European rental giant Ramirent posted third quarter net sales of €169.2 (about U.S. $188 million) compared to €165.1 million in the third quarter of 2015, a 2.5-percent hike. EBITDA was €47.1 million, compared to €49.7 million a year ago.
For the first nine months of 2016, net sales was €484.7 million, a 4.2-percent increase compared to €465.2 million for the same period of 2015. EBITDA slid 2.5 percent for the period to €121.2 million.

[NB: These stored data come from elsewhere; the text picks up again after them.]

In3BAsSb3 (R3m)

In3BAsSb3 was modelled from In3GaAsSb3 (R3m; itself made from InSb by substitution) by replacing Ga by B.

We optimised the atoms and lattice with plane-wave r2SCAN, keeping the symmetry. For comparison we relaxed it with PBEsol and the machine-learned potential MACE-MPA-0.

Computing times, on virtual CPUs of a shared AMD EPYC server
Method | k-points | One run
r2SCAN | 9×9×9 | 2.6 min on 1 CPU
PBEsol | 9×9×9 | 92 s on 1 CPU
HSE06 | 9×9×9 | 78 s on 16 CPUs
MACE-MPA-0 | n/a | under 1 s on 1 CPU
One run is the wall time to compute the 8-atom cell from scratch, at fixed geometry with those k-points, plus any analysis of its bands, orbitals and charges, which differs between methods.

The hardness isn't simulated, but is estimated as 0.151 times the shear modulus, by Teter's empirical rule. In tests on known covalent crystals, that was typically within 20% of the measured hardness, and at times 50% off. It leaves out the hardening of real samples by alloying, dopants and other defects.

The crystal is trigonal (R3m). Its primitive cell in JSON:
{"lattice_angstrom": [[-4.3329, 0.0, 0.0], [2.1664, -3.7524, 0.0], [2.1664, 1.2508, 14.3902]], "species": ["B", "As", "In", "In", "In", "Sb", "Sb", "Sb"], "fractional": [[0.4945, 0.7473, 0.2418], [0.8814, 0.9407, 0.8221], [0.0029, 0.0015, 0.0044], [0.5068, 0.2534, 0.7602], [0.9898, 0.4949, 0.4848], [0.3763, 0.1881, 0.5644], [0.859, 0.4295, 0.2885], [0.3892, 0.6946, 0.0838]]}

At 0 K, r2SCAN finds no imaginary vibration at the zone centre. In r2SCAN it is unstable against its elements.

Property | Method and value
Formation energy (eV/atom) | r2SCAN gives 0.064, PBEsol gives 0.200, MACE-MPA-0 gives 0.146
Volume per atom (Å³) | r2SCAN gives 29.25, PBEsol gives 28.68, MACE-MPA-0 gives 30.09
Bulk modulus (GPa) | PBEsol gives 52, MACE-MPA-0 gives 49
Vickers hardness estimate (GPa) | PBEsol gives 3.5, MACE-MPA-0 gives 2.6

It has no band gap in r2SCAN. It has none in HSE06 either.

Crystal record: YCo4Al4Sn4 (I4/mmm)

The starting structure is that of YCu4Al8 (I4/mmm), with Cu replaced by Co, and the Al on one of its sites replaced by Sn.

Method
VASP relaxed the atoms and the lattice in PBE, with PBE PAW potentials (Al, Co, Y_sv, Sn_d), a 520 eV cutoff, Gaussian smearing of 0.1 eV and 6×6×6 k-points along the computed cell's own vectors. The spins are collinear and spin–orbit coupling is left out, so no moment has an orbital part. An atom's moment is the part within a sphere round it, so the atoms' moments needn't add up to the cell's.

Computing times, on virtual CPUs of a shared Intel Xeon server
Method | k-points | Work | Runs | Total CPU time
PBE (VASP) | 6×6×6 | 1 cell of 13 atoms, relaxed | 6 | 7.5 h
A total includes any relaxation, mostly from another method's geometry, and further runs for band edges, spin states, other properties or references, whose cells and meshes can differ.

The PBE formation energy is against the pure elements, each relaxed by the same method, and has no fitted corrections. In a test on known compounds, such values lay typically 0.05 eV per atom from measured enthalpies, and over 0.18 in one case of ten. It doesn't show whether the crystal is stable against other compounds.

Results
Net spin moment of the 13-atom cell: PBE gives 0.00 μB
Formation energy: PBE gives −0.282 eV/atom
Volume: PBE gives 16.41 Å³ per atom

In PBE the state given has no atom with a moment of 0.1 μB or more, and no gap or one of under 0.1 eV. Its spins started with sizes of 2.5 μB on Co. The crystal was first relaxed from a start with parallel spins, and two other patterns of signs were then tried at that geometry. Both ended with much the same moments as the first. An order that wasn't tried may lie lower. The relaxation kept the symmetry of the atoms and their starting spins. Any distortions of under 0.02 Å were then averaged out.

Structure
The crystal is tetragonal, I4/mmm (No. 139), with a = 8.878 Å, c = 5.412 Å. These and the sites are of the conventional cell, and the computed one has 13 atoms.

Element | Site | Position | Spin moment in PBE (μB)
Al | 8j | 0, 0.2094, 1/2 | 0.00
Co | 8f | 1/4, 1/4, 1/4 | 0.00
Y | 2a | 0, 0, 0 | 0.00
Sn | 8i | 0, 0.3340, 0 | 0.00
Crystal record: Zr3TaFe8 (R3m)

The starting structure is Materials Project mp-1215420.

VASP relaxed the atoms and the lattice in PBE, with PBE PAW potentials (Fe_pv, Zr_sv, Ta_pv), a 520 eV cutoff, Gaussian smearing of 0.1 eV and 6×6×6 k-points along the computed cell's own vectors. The spins are collinear and spin–orbit coupling is left out, so no moment has an orbital part. An atom's moment is the part within a sphere round it, so the atoms' moments needn't add up to the cell's. In a test, such moments on V to Ni lay typically 0.2 to 0.4 μB from measured ordered moments. In a test, a search of spin orders like the one below ended with antiparallel spins for three in four known antiferromagnets, and with parallel ones for seven in eight ferromagnets.

Computing times, on virtual CPUs of a shared Intel Xeon server
Method | k-points | Work | Runs | Total CPU time
PBE (VASP) | 6×6×6 | 1 cell of 12 atoms, relaxed | 5 | 8.5 h
A total includes any relaxation, mostly from another method's geometry, and further runs for band edges, spin states, other properties or references, whose cells and meshes can differ.

The PBE formation energy is against the pure elements, each relaxed by the same method, and has no fitted corrections. In a test on known compounds, such values lay typically 0.05 eV per atom from measured enthalpies, and over 0.18 in one case of ten. It doesn't show whether the crystal is stable against other compounds.

The crystal is trigonal, R3m (No. 160, hexagonal axes), with a = 4.926 Å, c = 24.178 Å. These and the sites are of the conventional cell, and the computed one has 12 atoms.

Element | Site | Position | Spin moment in PBE (μB)
Fe | 9b | 0.0005, 0.5002, 0.0638 | 1.82
Fe | 9b | 0.3317, 0.1658, 0.2279 | 1.85
Fe | 3a | 0, 0, 0.8122 | 1.81
Fe | 3a | 0, 0, 0.3125 | 1.84
Zr | 3a | 0, 0, 0.6251 | −0.40
Zr | 3a | 0, 0, 0.0009 | −0.35
Zr | 3a | 0, 0, 0.4992 | −0.33
Ta | 3a | 0, 0, 0.1249 | −0.43

Net spin moment of the 12-atom cell: PBE gives 12.21 μB
Formation energy: PBE gives −0.257 eV/atom
Volume: PBE gives 14.11 Å³ per atom

In PBE the state given has antiparallel spins that don't cancel, and no gap or one of under 0.1 eV. Its spins started with sizes of 3 μB on Fe. The crystal was first relaxed from a start with parallel spins, and two other patterns of signs were then tried at that geometry. The first state is the one given. The nearest other had antiparallel spins that cancel, and lay 32 meV per atom of Fe above it. An order that wasn't tried may lie lower. The relaxation kept the symmetry of the atoms and their starting spins. Any distortions of under 0.02 Å were then averaged out.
Computed properties of Mn3ZnS4 (Pm-3m)

This crystal was modelled from MnSe (Fm-3m) by replacing Se by S, then replacing 25% of the Mn by Zn in an ordered pattern.

How was it computed?
The geometry is from LDA (420 eV cutoff) under symmetry constraints. Values from the machine-learned potential PET-OMat-S follow a separate relaxation.

Computing times, on virtual CPUs of a shared Intel Xeon (Granite Rapids) server
Method | k-points | One run
LDA | 7×7×7 | 41 s on 1 CPU
PET-OMat-S | n/a | under 1 s on 1 CPU
One run is the wall time to compute the 8-atom cell from scratch, at fixed geometry with those k-points, plus any analysis of its bands, orbitals and charges, which differs between methods.

The density of states is a broadened average over interpolated bands, and can be 20% or more from the value at the Fermi level itself. The formation energy's elemental references include antiferromagnetic fcc Mn and the S8 molecule. Bulk Mn3ZnS4 was computed with parallel spins. At its relaxed geometry under LDA, the lower of two antiparallel starts ends about 30 meV per magnetic atom higher, and no other order was tried.

What does the calculation predict?
Formation energy (eV/atom): LDA gives −0.438, PET-OMat-S gives −0.512
Spin moment per atom (μB): LDA gives 1.43
Volume per atom (Å³): LDA gives 14.44, PET-OMat-S gives 16.85
Bulk modulus (GPa): LDA gives 94, PET-OMat-S gives 45
Density of states within 0.4 eV of E_F (states/eV per atom): LDA gives 0.62
Shear modulus (GPa): LDA gives 51, PET-OMat-S gives 41
Debye temperature from elasticity (K): LDA gives 426, PET-OMat-S gives 391

It has no band gap in LDA, and the states at the Fermi level are mainly Mn d.

What is known of its stability?
At 0 K, LDA finds no imaginary vibration at the zone centre. Its LDA energy of mixing from MnS and ZnS in the Fm-3m structure is +20 meV/atom.

Where are the atoms?
The crystal is cubic, Pm-3m (No. 221), with a = 4.870 Å. Its sites are Zn 1a (0, 0, 0); Mn 3c (0, 1/2, 1/2); S 1b (1/2, 1/2, 1/2), 3d (0, 0, 1/2).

Trigonal Zr7Ni6 from first principles

Zr7Ni6 was built from Ti7Ni6 (R-3m) by replacing Ti by Zr.

How was it computed?
The geometry is from r2SCAN (500 eV cutoff) under symmetry constraints. Values from the hybrid HSE06, PBEsol and the machine-learned potential SevenNet-l3i5 follow a separate relaxation.

Computing times, on virtual CPUs of a shared AMD EPYC server
Method | k-points | One run
r2SCAN | 8×8×8 | 2.5 min on 1 CPU
PBEsol | 8×8×8 | 91 s on 1 CPU
r2SCAN (second run) | 8×8×8 | 75 s on 1 CPU
HSE06 | 8×8×8 | 1.7 min on 16 CPUs
SevenNet-l3i5 | n/a | under 1 s on 1 CPU
One run is the wall time to compute the 13-atom cell from scratch, at fixed geometry with those k-points, plus any analysis of its bands, orbitals and charges, which differs between methods.

The properties listed below are for a state with no moment on Ni. HSE06 tends to make a metal's bands too wide and its moments too large, so a GGA is often nearer to measurement. The density of states is a broadened average over interpolated bands, and can be 20% or more from the value at the Fermi level itself.

Where are the atoms?
Trigonal, R-3m (No. 166, hexagonal axes), with a = 5.169 Å, c = 27.698 Å
Zr 3a (0, 0, 0), 6c (0, 0, 0.1664), 6c (0, 0, 0.3369), 6c (0, 0, 0.4461)
Ni 18h (0.3383, 0.1691, 0.0789)

What is known of its stability?
At 0 K, SevenNet-l3i5 finds almost no stiffness against one strain.

What does the calculation predict?
Property | Method and value
Formation energy (eV/atom) | r2SCAN gives −0.306, HSE06 gives −0.259, PBEsol gives −0.357, SevenNet-l3i5 gives −0.324
Volume per atom (Å³) | r2SCAN gives 16.44, HSE06 gives 16.47, PBEsol gives 15.97, SevenNet-l3i5 gives 17.01
Density of states within 0.4 eV of E_F (states/eV per atom) | r2SCAN gives 0.98, HSE06 gives 0.77, PBEsol gives 1.01

It has no band gap in r2SCAN, and the states at the Fermi level are mainly Zr d and Ni d. It has none in HSE06 either.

“The profitability development of Ramirent has not reached its potential and in order to improve performance determined actions were initiated during the quarter, which affected the third quarter 2016 result through one-off write-downs and reorganization costs, “said Ramirent CEO Tapio Kolunsarka. “Our priority is now profitability. Our key actions include improving profitability of non-performing business units and areas, including refocusing the Temporary Space business in Norway, reorganizing parts of the Solutions business in Sweden and also parts of Europe Central’s business. We will also start driving an improved sales mix through increased focus on core General Rental business and developing pricing further.
“At the same time, we will develop our business to be more agile and customer focused. Overall we can improve productivity. We will reduce costs by rationalizing IT development as well as external materials and services spend. After a year of higher investments, focus will lie on increasing existing fleet productivity.”
Based in Helsinki, Finland, Ramirent operates in 10 European countries.